Aim of the task → Once the line containing "Bi 1.152 8.938 19.1" is found in the records below, return it and each following line exactly, up to and including the line containing "Cd -1.542 7.371 8.027", and nothing else.
*** Opening Given records ***
Relaxed structures from a DFT study of gaseous AsOCl3; name: trichlorooxoarsenic

They can include metastable forms and fragments. An ion may have rearranged or come apart. Learned potentials proposed many of the starting structures.

The neutral form of AsOCl3 (1 As, 3 Cl and 1 O atoms, singlet), relaxed in ωB97X-D3(BJ):
5
pbc="F F F"
As -0.034 -0.161 -0.159
O -0.27 -1.287 -1.266
Cl -1.77 0.853 0.489
Cl 0.827 -0.83 1.651
Cl 1.246 1.425 -0.715

The cation of AsOCl3 (1 As, 3 Cl and 1 O atoms, charge +1, doublet), relaxed in ωB97X-D3(BJ):
5
pbc="F F F"
As 0.019 -0.017 -0.013
O -0.326 -1.219 -1.22
Cl -1.846 0.745 0.37
Cl 0.855 -0.903 1.637
Cl 1.299 1.394 -0.774

The anion of AsOCl3 (1 As, 3 Cl and 1 O atoms, charge -1, doublet), relaxed in ωB97X-D3(BJ):
5
pbc="F F F"
As -0.071 0.021 -0.18
O -0.226 -1.153 -1.278
Cl -2.237 0.583 0.618
Cl 0.807 -0.878 1.683
Cl 1.727 1.426 -0.843
Relaxed surfaces of CsCuS (Cmcm)

Miller indices refer to the conventional cell with roughly a = 5.2 Å, b = 14.8 Å, c = 5.1 Å. A slab's termination, or an adsorbate's site, needn't be the most stable one. Unless it was free, the lattice is the bulk crystal's, which may come from another functional.

A (010) slab (4 Cs, 4 Cu and 4 S atoms), relaxed in r2SCAN+rVV10:
12
Lattice="5.0928 0 0 0 5.2404 0 0 0 28.2327" pbc="T T F"
Cs 1.273 0 8.27
S 3.82 2.62 8.687
Cu 2.548 2.62 10.413
Cu 5.091 2.62 10.413
S 1.273 2.62 12.138
Cs 3.82 0 12.61
Cs 1.273 2.62 15.622
S 3.82 0 16.095
Cu 0.002 0 17.819
Cu 2.545 0 17.819
S 1.273 0 19.546
Cs 3.82 2.62 19.963

A (110) slab (6 Cs, 6 Cu and 6 S atoms), relaxed in r2SCAN+rVV10:
18
Lattice="5.0928 0 0 0 7.8849 0 0 0 29.7404" pbc="T T F"
Cs 3.82 6.488 8.396
S 3.82 3.361 9.635
Cu 0.015 1.68 9.889
Cu 2.532 1.68 9.889
S 1.273 7.858 10.284
Cs 1.273 4.639 11.765
Cs 3.82 0.524 13.049
S 3.82 5.154 14.439
Cu 0 3.483 14.87
Cu 2.546 3.483 14.87
S 1.273 1.811 15.301
Cs 1.273 6.442 16.691
Cs 3.82 2.327 17.976
S 3.82 6.993 19.457
Cu 2.561 5.286 19.852
Cu 5.078 5.286 19.852
S 1.273 3.605 20.106
Cs 1.273 0.478 21.344

A (010) slab (6 Cs, 6 Cu and 6 S atoms), relaxed in r2SCAN+rVV10 with the first 6 atoms held:
18
Lattice="5.0928 0 0 0 5.2404 0 0 0 35.6695" pbc="T T F"
Cs 1.273 2.62 15.627
S 3.82 0 16.087
Cu 0 0 17.835
Cu 2.546 0 17.835
S 1.273 0 19.583
Cs 3.82 2.62 20.043
Cs 1.273 0 8.27
S 3.82 2.62 8.687
Cu 2.548 2.62 10.413
Cu 5.091 2.62 10.413
S 1.273 2.62 12.138
Cs 3.82 0 12.61
Cs 1.273 0 23.059
S 3.82 2.62 23.532
Cu 0.002 2.62 25.256
Cu 2.545 2.62 25.256
S 1.273 2.62 26.982
Cs 3.82 0 27.4
Relaxed surfaces of LiCdBi (Pnma)

Miller indices refer to the conventional cell with roughly a = 7.7 Å, b = 4.7 Å, c = 8.4 Å. A slab's termination, or an adsorbate's site, needn't be the most stable one. Unless it was free, the lattice is the bulk crystal's, which may come from another functional.

A (100) slab (8 Bi, 8 Cd and 8 Li atoms), relaxed in r2SCAN+rVV10 with the first 10 atoms held:
24
Lattice="4.6074 0 0 0 8.6461 0 0 0 28.743" pbc="T T F"
Cd 1.152 8.182 11.538
Bi 1.152 5.353 12.316
Bi 3.456 1.029 12.635
Cd 3.456 3.859 13.413
Li 3.456 7.06 13.929
Li 1.152 1.586 14.814
Cd 1.152 4.787 15.33
Bi 1.152 7.617 16.108
Bi 3.456 3.294 16.427
Cd 3.456 0.464 17.205
Li 1.152 1.758 7.685
Bi 3.456 3.342 8.186
Bi 1.152 7.659 8.566
Cd 1.152 4.744 9.18
Cd 3.456 0.725 9.578
Li 3.456 6.307 9.99
Li 1.152 2.549 11.146
Li 3.456 6.097 17.597
Li 1.152 2.339 18.753
Cd 1.152 7.921 19.165
Cd 3.456 3.902 19.563
Bi 3.456 0.987 20.177
Bi 1.152 5.304 20.557
Li 3.456 6.888 21.058

A (201) slab (16 Bi, 16 Cd and 16 Li atoms), relaxed in r2SCAN+rVV10 with the first 18 atoms held:
48
Lattice="4.6074 0 0 0 18.8821 0 0 0 27.8154" pbc="T T F"
Li 1.152 2.684 11.477
Bi 1.152 5.599 11.612
Li 1.152 11.071 11.939
Li 3.456 7.811 12.404
Bi 3.456 13.283 12.731
Li 3.456 16.198 12.866
Cd 3.456 4.672 13.216
Cd 1.152 18.842 13.236
Bi 3.456 1.768 13.64
Bi 1.152 9.196 14.175
Cd 1.152 6.292 14.599
Cd 3.456 11.004 14.58
Li 1.152 13.648 14.95
Bi 1.152 16.563 15.084
Li 1.152 3.153 15.412
Li 3.456 18.775 15.876
Bi 3.456 5.365 16.204
Li 3.456 8.28 16.338
Bi 1.152 6.203 7.087
Cd 3.456 7.621 8.001
Bi 1.152 13.735 8.12
Cd 1.152 3.711 8.518
Li 1.152 10.867 8.536
Li 1.152 0.348 8.718
Bi 3.456 2.026 8.716
Li 3.456 15.65 9.18
Cd 3.456 12.7 9.624
Li 3.456 4.977 9.688
Cd 1.152 7.915 9.783
Bi 3.456 9.751 10.165
Bi 1.152 17.16 10.693
Cd 3.456 0.23 11.036
Cd 1.152 14.165 11.094
Cd 3.456 15.681 16.721
Cd 1.152 10.734 16.779
Bi 3.456 12.686 17.123
Bi 1.152 1.213 17.65
Cd 3.456 3.049 18.032
Li 1.152 5.987 18.127
Cd 1.152 17.146 18.192
Li 1.152 14.196 18.635
Bi 1.152 8.938 19.1
Li 3.456 10.616 19.098
Li 3.456 0.097 19.28
Cd 3.456 7.253 19.297
Bi 3.456 16.111 19.696
Cd 1.152 3.343 19.814
Bi 3.456 4.76 20.729

A (112) slab (16 Bi, 16 Cd and 16 Li atoms), relaxed in r2SCAN+rVV10 with the first 20 atoms held:
48
Lattice="8.8736 0 0 -4.089 11.6951 0 0 0 24.8402" pbc="T T F"
Bi -0.811 9.12 10.21
Cd 1.323 11.166 10.181
Li 7.805 1.987 10.794
Cd 5.006 4.648 10.917
Cd 2.171 3.307 11.012
Li -0.628 5.968 11.135
Li -1.917 11.506 11.475
Cd 1.765 8.484 11.748
Bi 3.899 10.53 11.719
Bi 4.747 1.835 11.788
Bi 0.038 3.468 13.052
Bi 5.671 6.468 13.121
Cd -1.07 8.514 13.092
Li 2.612 5.492 13.365
Li 1.324 11.031 13.705
Cd 2.614 1.996 13.828
Cd -0.221 0.655 13.923
Li 5.853 3.316 14.046
Bi 1.506 7.879 14.63
Cd -0.627 5.832 14.659
Bi 5.222 8.934 6.805
Bi 1.683 11.429 7.288
Cd 7.597 1.863 7.7
Li -1.261 10.902 7.878
Cd -1.542 7.371 8.027
Cd 4.427 6.482 8.113
Li 2.489 8.797 8.287
Li 0.632 4.401 8.441
Bi 6.636 4.544 8.485
Bi 1.479 1.69 8.617
Li 4.512 2.036 8.673
Cd 4.552 10.909 8.848
Bi 2.326 6.131 10.062
Li 5.23 8.201 10.804
Li 4.34 8.797 14.036
Bi -1.631 10.867 14.778
Cd 5.018 6.089 15.992
Li 0.273 3.268 16.167
Bi 3.305 3.613 16.223
Bi 7.022 0.759 16.356
Li 4.152 0.902 16.4
Li -1.794 8.201 16.553
Cd 5.143 10.516 16.727
Cd 2.238 9.627 16.814
Li 1.956 6.096 16.963
Cd 6.061 3.44 17.141
Bi -0.988 5.569 17.552
Bi 4.347 8.064 18.035
Relaxed crystal structures

AuAl (P21/m), relaxed in PBEsol:
{"group": "P2_1/m", "cell": {"a": 6.336, "b": 3.326, "c": 6.414, "beta": 93.05}, "sites": [["Au", "2e", 0.187, 0.25, 0.5065], ["Au", "2e", 0.3085, 0.25, 0.973], ["Al", "2e", 0.5437, 0.25, 0.3199], ["Al", "2e", 0.9186, 0.25, 0.8181]]}

YAl (Cmcm), no spin, relaxed in r2SCAN:
{"group": "Cmcm", "cell": {"a": 4.407, "b": 11.134, "c": 4.172}, "sites": [["Y", "4c", 0, 0.1397, 0.25], ["Al", "4c", 0, 0.4276, 0.25]]}
Relaxed structures: VSn4S10

In VSn4S10, every V atom was replaced by Ti, Mo, Ta or Pt. Each began in the structure of VSn4S10, and the atoms and the lattice relaxed within its symmetry.

VSn4S10 (P-3m1), spin-polarized, unstable to distortion according to a learned potential, relaxed in rev-vdW-DF2 (VASP):
{"group": "P-3m1", "cell": {"a": 3.622, "c": 28.887}, "sites": [["S", "2d", "1/3", "2/3", 0.0437], ["S", "2d", "1/3", "2/3", 0.2432], ["S", "2d", "1/3", "2/3", 0.4491], ["S", "2d", "1/3", "2/3", 0.6552], ["S", "2d", "1/3", "2/3", 0.8611], ["Sn", "2c", 0, 0, 0.1911], ["Sn", "2c", 0, 0, 0.397], ["V", "1a", 0, 0, 0]]}

TiSn4S10 (P-3m1), relaxed in rev-vdW-DF2 (VASP):
{"group": "P-3m1", "cell": {"a": 3.634, "c": 29.174}, "sites": [["S", "2d", "1/3", "2/3", 0.0452], ["S", "2d", "1/3", "2/3", 0.2462], ["S", "2d", "1/3", "2/3", 0.4497], ["S", "2d", "1/3", "2/3", 0.6532], ["S", "2d", "1/3", "2/3", 0.8567], ["Sn", "2c", 0, 0, 0.1948], ["Sn", "2c", 0, 0, 0.3982], ["Ti", "1a", 0, 0, 0]]}

MoSn4S10 (P-3m1), unstable to distortion according to a learned potential, relaxed in rev-vdW-DF2 (VASP):
{"group": "P-3m1", "cell": {"a": 3.606, "c": 29.149}, "sites": [["Mo", "1a", 0, 0, 0], ["S", "2d", "1/3", "2/3", 0.047], ["S", "2d", "1/3", "2/3", 0.2444], ["S", "2d", "1/3", "2/3", 0.4494], ["S", "2d", "1/3", "2/3", 0.6543], ["S", "2d", "1/3", "2/3", 0.8593], ["Sn", "2c", 0, 0, 0.1925], ["Sn", "2c", 0, 0, 0.3975]]}

TaSn4S10 (P-3m1), relaxed in rev-vdW-DF2 (VASP):
{"group": "P-3m1", "cell": {"a": 3.62, "c": 29.381}, "sites": [["S", "2d", "1/3", "2/3", 0.0484], ["S", "2d", "1/3", "2/3", 0.2469], ["S", "2d", "1/3", "2/3", 0.4497], ["S", "2d", "1/3", "2/3", 0.6529], ["S", "2d", "1/3", "2/3", 0.8557], ["Sn", "2c", 0, 0, 0.1956], ["Sn", "2c", 0, 0, 0.3984], ["Ta", "1a", 0, 0, 0]]}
*** Closing Given records ***
Final answer →
Bi 1.152 8.938 19.1
Li 3.456 10.616 19.098
Li 3.456 0.097 19.28
Cd 3.456 7.253 19.297
Bi 3.456 16.111 19.696
Cd 1.152 3.343 19.814
Bi 3.456 4.76 20.729

A (112) slab (16 Bi, 16 Cd and 16 Li atoms), relaxed in r2SCAN+rVV10 with the first 20 atoms held:
48
Lattice="8.8736 0 0 -4.089 11.6951 0 0 0 24.8402" pbc="T T F"
Bi -0.811 9.12 10.21
Cd 1.323 11.166 10.181
Li 7.805 1.987 10.794
Cd 5.006 4.648 10.917
Cd 2.171 3.307 11.012
Li -0.628 5.968 11.135
Li -1.917 11.506 11.475
Cd 1.765 8.484 11.748
Bi 3.899 10.53 11.719
Bi 4.747 1.835 11.788
Bi 0.038 3.468 13.052
Bi 5.671 6.468 13.121
Cd -1.07 8.514 13.092
Li 2.612 5.492 13.365
Li 1.324 11.031 13.705
Cd 2.614 1.996 13.828
Cd -0.221 0.655 13.923
Li 5.853 3.316 14.046
Bi 1.506 7.879 14.63
Cd -0.627 5.832 14.659
Bi 5.222 8.934 6.805
Bi 1.683 11.429 7.288
Cd 7.597 1.863 7.7
Li -1.261 10.902 7.878
Cd -1.542 7.371 8.027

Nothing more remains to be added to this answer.